ABSTRACT

The Union Territory of the Andaman and Nicobar Islands lies in the Bay of Bengal, along an arc stretching from the Irrawaddy (Ayeyarwady) delta in the north-east to the island of Sumatra in the south-east. The territory’s nearest international neighbours, therefore, are, respectively, Myanmar (formerly Burma) and Indonesia. Eastwards, across the Andaman Sea, is the Malay Peninsula, here divided between Myanmar and Thailand. While the northernmost Andaman Islands lie only 193 km (120 miles) from Cape Negrais, the tip of mainland Myanmar, and Great Nicobar is about two-thirds of that distance from Achin Head (Cape Pedro) on the Sumatran coast of Indonesia, the island chain is more significantly separated from the rest of India. Chennai (Madras) in Tamil Nadu is 1,190 km by sea to the west of Port Blair, the territorial capital, in the Andaman Islands, while the coast of West Bengal is some 30 km further, but to the north-west (a little inland, Kolkata, formerly Calcutta, is 2,255 km away).

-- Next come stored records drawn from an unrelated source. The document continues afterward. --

Calculations on monoclinic NaLuW<sub>2</sub>O<sub>8</sub> (sodium lutetium tungsten oxide) (No. 15) with DFT-HSE06 yield a theoretical band gap of 5.0 eV.
With r²SCAN+rVV10, we obtain for orthorhombic WTa<sub>7</sub>BTe (No. 63) an E<sub>form</sub> of -0.3 eV per atom.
Calculated properties

[HSE06 on r²SCAN geometries] amorphous InGaZnO4 with a low mass density of 4.75 g cm⁻³, O atom (bonded to 3 In at 2.04 to 2.13 Å) (the lower in coupling of 2 such), defect-free, quenched sample 4 (remark: such values missed their lab check; a learned potential made the glass; the sign means little, as η is near 1): C_Q (e²qQ/h) of ¹⁷O = 3.60 MHz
## rhombohedral CaZrNi<sub>2</sub>Sb<sub>2</sub> (11-20) surface (space group R3m, #160), 6.5 Å film
r²SCAN results
E<sub>vac</sub> − E<sub>VBM</sub>: 3.94 eV

## orthorhombic PdAu<sub>5</sub>In<sub>2</sub> (space group Pbam, #55), neutral Au vacancy (VAu) (site 3 of 3), 32-atom cell
HSE results
density of states N(E) averaged over approximately E<sub>F</sub> ± 0.4 eV: 0.281 states/eV per atom

## tetragonal HfTiN<sub>2</sub>O (space group I4mm, #107), Ti-site Zr (ZrTi), 1 in 5
HSE results
computed largest eigenvalue gap in the neighborhood of the Fermi level: 2.273 eV
computed HOMO-LUMO energy gap ΔE<sub>HL</sub>: 2.273 eV

## PdAg (space group P-6m2), neutral N interstitial, 36-atom cell
r2SCAN+SOC results
density of states N(E) averaged over approximately E<sub>F</sub> ± 0.4 eV: 0.426 states/eV per atom

## rhombohedral Sr<sub>2</sub>Ca<sub>2</sub>MgIn<sub>3</sub> (space group R3m, #160)
r²SCAN results
ΔH<sub>f</sub>: -0.45 eV atom⁻¹

## HfZrCu6 (space group Pmm2), Fe substituting for Cu (site 3 of 4), 1 in 24
r²SCAN results
substitution energy E<sub>sub</sub>: 1.08 eV

## orthorhombic MgSnO<sub>2</sub> (0 1 0) surface (space group Ama2, #40), 9.3 Å film
r²SCAN results
γ<sub>surf</sub>: 0.89 J m-2

## orthorhombic YScN<sub>2</sub> (space group Pmmm, #47)
HSE results
computed bandgap energy: 0.99 eV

Calculated properties

1. cubic MoMn₂Ga [No. 225], (110) surface plane, 8.2 Å slab: optB86b-vdW (remark: doubtful: it includes the strain energy of another functional's geometry) surface energy 2.1 J/m²
2. monoclinic Zr₂N₂O [No. 12], (010) surface plane, 6.4 Å slab: PET-OMAD-S (machine-learned potential) surface energy 1.2 J/m²
3. tetragonal CaNi₂In₂ [No. 139], (100) surface plane, 8.6 Å slab: r²SCAN surface energy 1.0 J/m²
4. tetragonal VWRu [No. 129], (100) surface plane, 4.5 Å slab: PET-OMat-S (machine-learned potential) surface energy 3.0 J/m²
5. trigonal CaAu₂AgAl₂ [No. 164], (112̄0) surface plane, 6.6 Å slab: MACE-MPA-0 (machine-learned potential) surface energy 0.9 J/m²
6. AlB2-type HfB2 [P6/mmm], (10-11) surface, 10.6 Å film: GGA-PBEsol surface energy 3.3 J/m²
7. TiAl2 [I41/amd], (001) surface, 12.1 Å film: EAM (force field) surface energy 1.1 J/m²
8. monoclinic Cs₂Tl₃Cl₅ [No. 12], (010) surface plane, 4.6 Å slab: r²SCAN surface energy 0.1 J/m²
9. rhombohedral GaAl₄AsSb₄ [No. 160], (112̄0) surface plane, 4.3 Å slab: PET-OMat-S (machine-learned potential) surface energy 0.4 J/m²
10. orthorhombic Pd₆Cu₅Ge [No. 65], (010) surface plane, 6.3 Å slab: BEEF-vdW (remark: doubtful: it includes the strain energy of another functional's geometry) surface energy 1.4 J/m²
11. FrPbSb [C2/m], (010) surface, 9.2 Å film: PET-MAD-S 1.6 (machine-learned potential) surface energy 0.3 J/m²
12. BSi2As [I-42d], (110) surface, 3.6 Å film: r²SCAN surface energy 1.3 J/m²
13. CdHg2Zn2Te5 [C2], (100) surface, 5.0 Å film: r²SCAN surface energy 0.3 J/m²
14. orthorhombic cadmium(II) sulfide (CdS) [No. 59], (010) surface plane, 19.1 Å slab: SevenNet-0 (machine-learned potential) surface energy 0.2 J/m²
15. Hg2SiTe4 [I-42m], (101) surface, 16.7 Å film: HSE surface energy 0.1 J/m²
16. tetragonal LaRhNiSnAs [No. 129], (100) surface plane, 8.6 Å slab: LDA (remark: doubtful: it includes the strain energy of another functional's geometry) surface energy 1.2 J/m²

The islands were grouped as a single administrative territory by the imperial Government of India in 1869, restored to British sovereignty in 1945 (after a Japanese occupation since 1942) and transferred to the jurisdiction of independent India in 1947. The Andaman and Nicobar Islands formally became an integral part of India, as the only ‘Part D’state, in 1950, to be redesignated (like the former ‘Part C’ states) a Union Territory in 1956. The islands together cover a land area of 8,249 sq km (3,185 sq miles), of which the Andamans constitute 77.7%, making the Andaman and Nicobar Islands the largest of India’s union territories and, indeed, larger than two of its states.